There has to be some kind of meaningful, outside, civilian scrutiny of such organizations. If they are allowed to sit up at the top of the chain deciding who can trust who, we cannot allow them to be a secretive band of unknown people. It may render them less effective as an intelligence organization, to be subject to civilian oversight, but it is ultimately important for the security of society that this be so.
Quite possibly, governments shouldn’t have any organizations that they are not prepared to appear before a fairly elected legislature (in secret, perhaps) and answer detailed questions about.
Internal oversight
The other sort of Special Branch answers the question: Quis custodiet ipsos custodes? They are a response to the reality that organizations like armies and police forces attract bullies – people who are themselves attracted to power. At times, such people will abuse that power. That danger is increased enormously when the people are put within structures that will protect them, regardless of what they do. If the police force protects officers who use excessive force, their violent tendencies are likely to get worse.
Having a Special Branch to check for this kind of corruption in the rest of the service makes a lot of sense, and is an important check on police power. After all, a bad police officer is a scary thing. They are armed with weapons and power, and the judge will almost always take their word for how a situation went (unless there are photos or a video).
Changing balance
On Yes, Prime Minister, I think they were talking about the internal sort of Special Branch, looking for wrongdoing within powerful organizations. These days, I fear the outward-looking type of Special Branch has grown more powerful by comparison, partly by capitalizing on the fear people have of terrorism (despite the tiny chance of being a victim).

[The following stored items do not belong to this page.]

Computed values

DFT (PBEsol) predicts that BaMg₂Ge₂ (I4/mmm) (constrained to the BaMg₂Au₂ lattice) has a density of states within about 0.2 eV of the Fermi level of 0.551 states/eV per atom, a Drude plasma energy (mean over directions) of 4.024 eV, a Drude plasma energy (in the basal plane) of 3.913 eV, a Drude plasma energy (along c) of 4.239 eV, a resistivity times mean free path, ρλ (mean over directions) of 15.29 10⁻¹⁶ Ω m² and a resistivity times mean free path, ρλ (in the basal plane) of 17.14 10⁻¹⁶ Ω m².

hybrid DFT (HSE06) gives Bi₂O₂Te (I4/mmm) (biaxially strained by +1.6% in the (110) plane) an energy relative to the unstrained cell of 4.912 meV/atom and a mean in-plane stress, positive in tension of 2.360 GPa.

rVV10 gives NiCuC₄N₄ (Cmcm) a largest spin moment on one atom of 0.650 μB.

DFT (r2SCAN) predicts that In₃AlP₃Sb (R3m) (+1.12% [0001]/[112̄0] shear strain) has an energy relative to the unstrained cell of 0.294 meV/atom and a shear stress of 0.316 GPa.

DFT (PBEsol) predicts that ordered In₀.₂₅Al₀.₇₅Sb (P3m1) has a volume of 30 Å³/atom.

SG4 predicts that TiIrCoGe (I4̄m2) has a lowest optical phonon at the zone centre (negative if imaginary) of 121.9 cm⁻¹.

OFR2 gives B2 PdCu a density of states within about 0.2 eV of the Fermi level of 0.990 states/eV per atom and a mean Fermi velocity of 3.013 10⁵ m/s.

rMS-RPBEl predicts that AgAl₃As₂Se₂ (P4̄m2) has an energy of formation of -0.5 eV/atom.

hybrid DFT (HSE06) gives SrSnTeO₆ (P312) a mean electron mass of 0.42 m_e.

SevenNet-0+D3(BJ) (machine-learned potential) gives rhombohedral KNbO3 (R3m) (+2% biaxial strain in the (0001) plane) a volume of 14 Å³/atom. As measured, unstrained KNbO3 (P4mm) has a volume of 12.98 Å³/atom (diffraction).

r2SCAN+SOC gives Pb4Cd2Se5Te (P-3m1) an energy of formation of -0.6 eV/atom.

DFT (PBEsol) gives rock-salt BaO (Fm-3m) (+4.5% shear strain between [001] and [110]) (remark: without LO-TO splitting) a top optical phonon of 79 cm-1. Measurements on unstrained BaO (Fm-3m) find a highest zone-centre phonon of 146 cm⁻¹ (infrared TO mode).

DFT (r2SCAN) predicts that HfSi₂GeO₈ (Cmm2) has a mean electron mass of 0.48 m_e.

MACE-MPA-0 (machine-learned potential) gives AgPt (P4/nmm) (on the lattice of RuPt) a lowest optical phonon at the zone centre (negative if imaginary) of 100.0 cm⁻¹.

DFT-LDA gives VAu4 (C2/m) a net moment of 0.0 μB/atom. Measurements on VAu4 (I4/m) find a saturation moment per atom of 0.2013 μB (pulsed-field magnetization).

WC gives Mg₄SSe₂Te (P4̄m2) (remark: doubtful: it includes the strain energy of another functional's geometry) an energy of formation of -1.2 eV/atom.

DFT (r2SCAN) predicts that ScGe2NbO8 (I-4m2) has a lowest optical phonon at the zone centre (negative if imaginary) of 105.4 cm⁻¹, a mean lattice thermal conductivity at 300 K of 8.985 W/(m K), a lattice thermal conductivity across the c axis at 300 K of 8.673 W/(m K), a lattice thermal conductivity along the c axis at 300 K of 9.609 W/(m K) and a mean lattice thermal conductivity at 300 K with a single isotope of each element of 9.048 W/(m K).

hybrid DFT (HSE06) predicts that Mn₃B₄ (Immm) has a calculated band gap of 0.0 eV. In experiments on it, the band gap is 0 eV (metallic, no gap).

HSEsol predicts that Y₂SiSe (P4/mmm) (remark: without LO-TO splitting) has a top optical phonon of 291 cm-1.

DFT (r2SCAN) gives SiC₃O₈ (C2) a bulk modulus of 97 GPa.

DFT (PBEsol) gives ordered Mg₀.₅Hg₀.₅S (R3m) a hole mass (harmonic mean over directions) of 0.265 m_e, a shear modulus (Hill average) of 16.51 GPa, a Young's modulus (Hill average) of 45.29 GPa, an elastic constant C11 of 88.89 GPa and an elastic constant C12 of 49.77 GPa.

r2SCAN+rVV10 predicts that ordered Ta₀.₂₅Nb₀.₇₅N (Cm) has a volume of 11 Å³/atom.

DFT (r2SCAN) predicts that Sr₂Fe₂OS₂Cl₂ (I4/mmm) has a density of 4.173 g/cm³, a mean distance to the nearest neighbour of 2.569 Å, a lattice constant a of 4.236 Å, a lattice constant c of 19.42 Å and a mean distance from the Cl site to its 4 nearest neighbours of 2.860 Å.

DFT (r2SCAN) gives Sr2PtO4 (Cmmm) a density of 6.128 g/cm³, a mean distance to the nearest neighbour of 2.193 Å, a lattice constant a of 7.358 Å, a lattice constant b of 9.628 Å, a lattice constant c of 3.323 Å and a mean distance from Sr to its 6 nearest neighbours of 2.493 Å.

DFT results

According to DFT-PBEsol, Zn2SSe [P3m1] has a volume per atom of 20.8 Å³/atom. According to DFT-PBE, HfTi3O8 [C222] has a ρ of 5.059 g/cm³, an average nearest-neighbour interatomic distance of 1.954 angstrom, a unit-cell parameter a of 5.441 angstrom, a unit-cell edge length b of 9.970 angstrom, a cell parameter along the c axis of 5.447 angstrom and a ⟨d⟩ from the Hf site to its 6 NNs of 2.068 angstrom. According to DFT (LDA), Mn [Fm-3m] has a bulk modulus B0 of 332 GPa. As measured, Mn (I-43m) has a bulk modulus of 123.56 GPa (298 K). According to DFT-PBE, InAlNSb [R3m] (-1.5% uniaxial strain along [1-100]) has a volume per atom of 22.2 Å³/atom. At the DFT-PBE level, Ni9Al3C [P4/mmm] (at 9 GPa) shows a volume change of -4.325 %. At the PBE+U level, Fe4SiO8 [P-1] shows a volume per atom of 11.3 Å³/atom. According to DFT-PBE, Si [P63/mmc] has a density of electronic states g(E) within roughly 0.2 eV on either side of the Fermi level of 0.403 states/eV per atom. At the DFT-PBEsol level, half-Heusler HoPtBi shows a unit-cell parameter a of 6.656 angstrom, a ρ of 12.82 g/cm³ and an average nearest-neighbour interatomic distance of 2.882 angstrom. Experiment gives it a = 6.632 Å (powder X-ray diffraction). At the DFT-PBE level, LiNiO6Cl [P312] (biaxially strained by +1% in the (11-20) plane) shows a me* of 2.72 mₑ. According to DFT-PBEsol, MgGeO3 [C2/m] (biaxially strained by +1.5% in the (001) plane) has a unit-cell parameter a of 11.21 angstrom, a unit-cell edge length b of 2.993 angstrom, a cell parameter along the c axis of 6.386 angstrom, a ρ of 4.671 g/cm³, an average nearest-neighbour interatomic distance of 1.870 angstrom and a shortest center-to-vertex distance in the Ge coordination polyhedron of 1.744 angstrom. Experimentally, unstrained MgGeO3 (ilmenite, R-3) has a density of 4.97 g/cm³. According to PBE+D3(BJ), CdCl2 [R-3m] (at the lattice parameters of CdBr2) (remark: without LO-TO splitting) has a highest Γ-point phonon frequency of 201 1/cm. According to rigid-ion Morse (force field), MgZnO2 [P3m1] (+1% biaxial strain in the (0001) plane) has a volume per atom of 11.9 Å³/atom. At the PBE+U level, Na2MgMn3O8 [R-3m] shows a unit-cell parameter a of 6.002 angstrom and a cell parameter along the c axis of 15.34 angstrom. At the rSCAN level, hcp Sc shows a density of electronic states g(E) within roughly 0.2 eV on either side of the Fermi level of 1.896 states/eV per atom. According to PBE0@PBE, an isolated sheet of LuNaAsCl has a calculated band-gap energy of 2.04 eV. According to rSCAN, ScHf2TaO8 [I-4] (+3% (001) biaxial strain, out-of-plane dimension fixed) has a calculated lowest direct bandgap of 4.221 eV. According to optB88-vdW, NaGe2N3 [Cmc2_1] (-2.25% axial strain along [010] at fixed cross-section) has a calculated lowest direct bandgap of 2.700 eV. According to r²SCAN+rVV10, Cr2ZrCN2 [I4mm] (-3.6% (001) biaxial strain, out-of-plane dimension fixed) has a density of electronic states g(E) within roughly 0.2 eV on either side of the Fermi level of 0.435 states/eV per atom, a degree of spin polarisation around EF of 61.36 % and a largest single-site spin moment (m_max) of 2.741 μ_B. At the PBE+U level, In4Cr3FeO8 [R-3m] shows a magnetic moment per atom of 0.25 μ_B/atom. According to PBEsol+D3, KO3Br [R3m] (biaxially strained by -3% in the (0001) plane) (remark: doubtful: it relaxed to a cell whose proportions differ from the given one's by over 8%) has a volume per atom of 15.3 Å³/atom. In experiments on unstrained KO3Br (R3m), the volume is 16.95 Å³/atom (diffraction). At the SCAN level, AgSbSeTe [P3m1] (biaxially strained by +2% in the (0001) plane) (remark: doubtful: the gap is so narrow that the bands may be crossed or inverted) shows a calculated lowest direct bandgap of 0.404 eV. According to DFT-PBE, MnRhSi [Pnma] has a magnetic moment per atom of 1.14 μ_B/atom. At the CHGNet 0.3.0 (machine-learned potential) level, Au2O3 [Fdd2] (+2.4% uniaxial strain along [001]) shows a volume per atom of 14.4 Å³/atom. Measurements on unstrained Au2O3 (Fdd2) find a volume of 12.95 Å³/atom (diffraction). At the DFT-r2SCAN level, BaSrHf2O6 [P4/mmm] (-1% uniaxial strain along [001]) shows a mean transverse normal strain of 0.194 %. At the AM05 level, TiMoCN [R3m] (on the lattice of TiZrCN) shows a density of electronic states g(E) within roughly 0.2 eV on either side of the Fermi level of 0.461 states/eV per atom and a mean carrier speed at the Fermi energy of 4.338 10⁵ m/s. According to GW (G0W0 from PBE), Mo2SeTe3 [P3m1] (+1% uniaxial strain along [0001]) has a calculated lowest direct bandgap of 1.045 eV. At the PW91 level, Rb4Au6S5 [P31m] shows a calculated lowest direct bandgap of 2.519 eV. At the DFT-PBE level, V3NiP2 [Pm] shows a volume per atom of 12.2 Å³/atom. According to DFT-PBE, Sr2TiNbSe6 [P4/mmm] has a unit-cell parameter a of 5.083 angstrom, a cell parameter along the c axis of 10.10 angstrom, a ρ of 5.029 g/cm³ and an average nearest-neighbour interatomic distance of 2.713 angstrom. According to SevenNet-l3i5+D3(BJ) (machine-learned potential), MgCd3S2Se2 [Cm] (biaxially strained by -2% in the (001) plane) has an energy relative to the unstrained structure of 3.302 meV per atom and an average in-plane stress (tensile positive) of -1.003 GPa. According to SevenNet-l3i5 (machine-learned potential), zeta-MnZn13 has a heat of formation of -0.03 eV atom⁻¹. At the DFT-PBEsol level, PtNiGe2 [Pmc2_1] (+2.4% axial strain along [010] at fixed cross-section) shows an average nearest-neighbour interatomic distance of 2.409 angstrom, a shortest center-to-vertex distance in the Ge coordination polyhedron of 2.394 angstrom and a maximum distance from Ge to its first-shell neighbors of 2.933 angstrom.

DFT results

RbRhTe₂ (R-3m, #166), in the unit cell of KRhTe₂
functional: r2SCAN
average nearest-neighbour interatomic distance: 2.895 Å
mean distance between the rubidium site and the 6 closest atoms: 3.509 Å

Al₅As₃P₂ (I-4m2, #119)
functional: DD-r2SCANH
computed lowest direct bandgap: 2.509 eV

NiSn (P63/mmc), +1.5% uniaxial strain along [0001]
functional: PBEsol
remark: without LO-TO splitting
highest-frequency Γ mode without LO–TO splitting: 250 1/cm

NbRhPtPd (I-4m2), on the lattice of NbRhPtCu
functional: LDA
computed E_gap: 0.00 eV

CSi₇ (R3, #146)
functional: PBEsol
density of states N(E) averaged over approximately EF ± 0.2 eV: 0.162 states/eV per atom

zinc blende cadmium selenide (F-43m, #216), [110] axis strained by +3%, remaining dimensions unchanged
functional: N12
remark: without LO-TO splitting
highest-frequency Γ mode without LO–TO splitting: 155 1/cm
experiment: unstrained CdSe (zincblende, F-43m): zone-centre TO phonon = 169 cm⁻¹ (300 K)

PPt₃Y (P4mm, #99), (001) in-plane biaxial strain of -3%, no out-of-plane cell relaxation
functional: HSEsol
lowest ω_opt(Γ) (< 0 if imaginary): 94.02 1/cm

Lu₃MgY₂ (P4/mmm, #123)
functional: LDA
density of states N(E) averaged over approximately EF ± 0.2 eV: 1.325 states/eV per atom

BiNaSrZn (F-43m, #216), in the unit cell of NaSrHgBi
functional: SevenNet-0 (machine-learned potential)
remark: without LO-TO splitting
highest-frequency Γ mode without LO–TO splitting: 111 1/cm

C₃W₄ (I4/mmm, #139)
functional: MACE-MPA-0 (machine-learned potential)
remark: without LO-TO splitting
highest-frequency Γ mode without LO–TO splitting: 616 1/cm

CaPt₂Sn (P4/mmm, #123)
functional: HSE06
remark: without LO-TO splitting
highest-frequency Γ mode without LO–TO splitting: 240 1/cm

WGeSi (F222)
functional: PBEsol
speed of sound (longitudinal, polycrystalline): 5.571 km s⁻¹
polycrystalline transverse sound velocity: 3.030 km s⁻¹
θD from the mean sound velocity: 416.1 K

GaH₁₂NSn₃ (R3m, #160)
functional: HSE06+D3
average volume per atom: 15.3 Å^3/atom

BeCd₃S₃Te (R3m, #160)
functional: PET-MAD-S 1.6 (machine-learned potential)
elastic constant C44: 19.63 GPa
Hill-averaged Poisson ratio: 0.335
speed of sound (longitudinal, polycrystalline): 4.233 km s⁻¹
polycrystalline transverse sound velocity: 2.109 km s⁻¹
θD from the mean sound velocity: 243.5 K

Ca₄O₅Zn (I4, #79), [001]–[110] shear strain: +3.6%
functional: HISS
lowest ω_opt(Γ) (< 0 if imaginary): 101.0 1/cm

CdTl2SiSe4 (I-42m)
functional: SOGGA11
remark: doubtful: it relaxed to a cell whose proportions differ from the given one's by over 8%
E_form: -0.43 eV/atom

O₅SSeTl₂ (P1, #1)
functional: LDA
remark: doubtful: it includes the strain energy of another functional's geometry
E_form: -1.12 eV/atom

BaZrTe3 (Cmmm)
functional: MACE-MPA-0 (machine-learned potential)
remark: without LO-TO splitting
highest-frequency Γ mode without LO–TO splitting: 173 1/cm

Ti2MoRu (Fm-3m)
functional: LDA
average volume per atom: 14.3 Å^3/atom

Ga₂N₂Ti₃V (P3m1, #156)
functional: r2SCAN
computed E_gap: 0.00 eV

Ge₄Mn (Im-3m, #229)
functional: r2SCAN
computed E_gap: 0.00 eV

BaSiO3 (R-3m), -4.5% uniaxial strain along [1-100], other dimensions held
functional: PBEsol
lowest ω_opt(Γ) (< 0 if imaginary): 112.9 1/cm
average high-frequency dielectric constant: 4.008
static refractive index n(0) averaged over directions: 2.002
experiment: unstrained BaSiO3 (amorphous): refractive index = 1.646 (at 589 nm)

Cu2SiS2Te (Imm2), at 12 GPa
functional: HSE06
computed lowest direct bandgap: 1.886 eV

GeNi₄Si (P4/mmm, #123)
functional: AM05
remark: doubtful
density of states N(E) averaged over approximately EF ± 0.2 eV: 0.399 states/eV per atom

Bi₂OS₂ (P4/nmm, #129), (110) in-plane biaxial strain of -1.5%
functional: MACE-MPA-0+D3(BJ) (machine-learned potential)
remark: without LO-TO splitting
highest-frequency Γ mode without LO–TO splitting: 517 1/cm

HgLi₂Te₂ (I4/mmm, #139)
functional: LDA
E_form: -0.47 eV/atom

AsS₂Sc (P1, #1)
functional: PBEsol
mh* (harmonic average over directions): 0.793 m0
Hill-averaged shear modulus GH: 16.44 GPa
Young's modulus (Voigt–Reuss–Hill average): 43.10 GPa
Hill-averaged Poisson ratio: 0.311
speed of sound (longitudinal, polycrystalline): 4.231 km s⁻¹

ThCr2Si2-type Co₂LaP₂, at 4 GPa
functional: PBEsol+DMFT
maximum PM-phase persistent d-shell moment: 0.350 μB
maximum short-time (τ = 0) d-shell moment: 1.402 μB
quasiparticle mass enhancement: 1.585

GaAlIn2Sb4 (Cm)
functional: rSCAN
remark: doubtful: it includes the strain energy of another functional's geometry
E_form: -0.24 eV/atom

CuZn3Te4 (P-43m), +2% biaxial strain in the (110) plane
functional: PBEsol
lowest ω_opt(Γ) (< 0 if imaginary): 55.65 1/cm

AlGaSSe₂ (Cc, #9), (001) in-plane biaxial strain of -1.5%
functional: OFR2
average volume per atom: 22.8 Å^3/atom

mercuric fluoride (Pnma, #62), +2% [100] uniaxial strain
functional: HSE06
maximum first-shell bond length around fluorine: 2.464 Å
average Poisson strain: -1.471 %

When people are fearful of non-governmental forces, they can easily err and make the government overly mighty. People also need to maintain in their minds the corresponding fear of abuse by government itself. The government is so powerful that it can do considerable harm by accident, and its control over information is such that we may never really know what accidents or abuse have taken place.
Terrorists can kill some innocent civilians – maybe a lot if they get hold of something dangerous. But the police can create a police state. They can seize the government with one of their own by force, if the other institutions of the state become weak enough. We need independent people watching over them more than we need them to be looking into the local radical cell.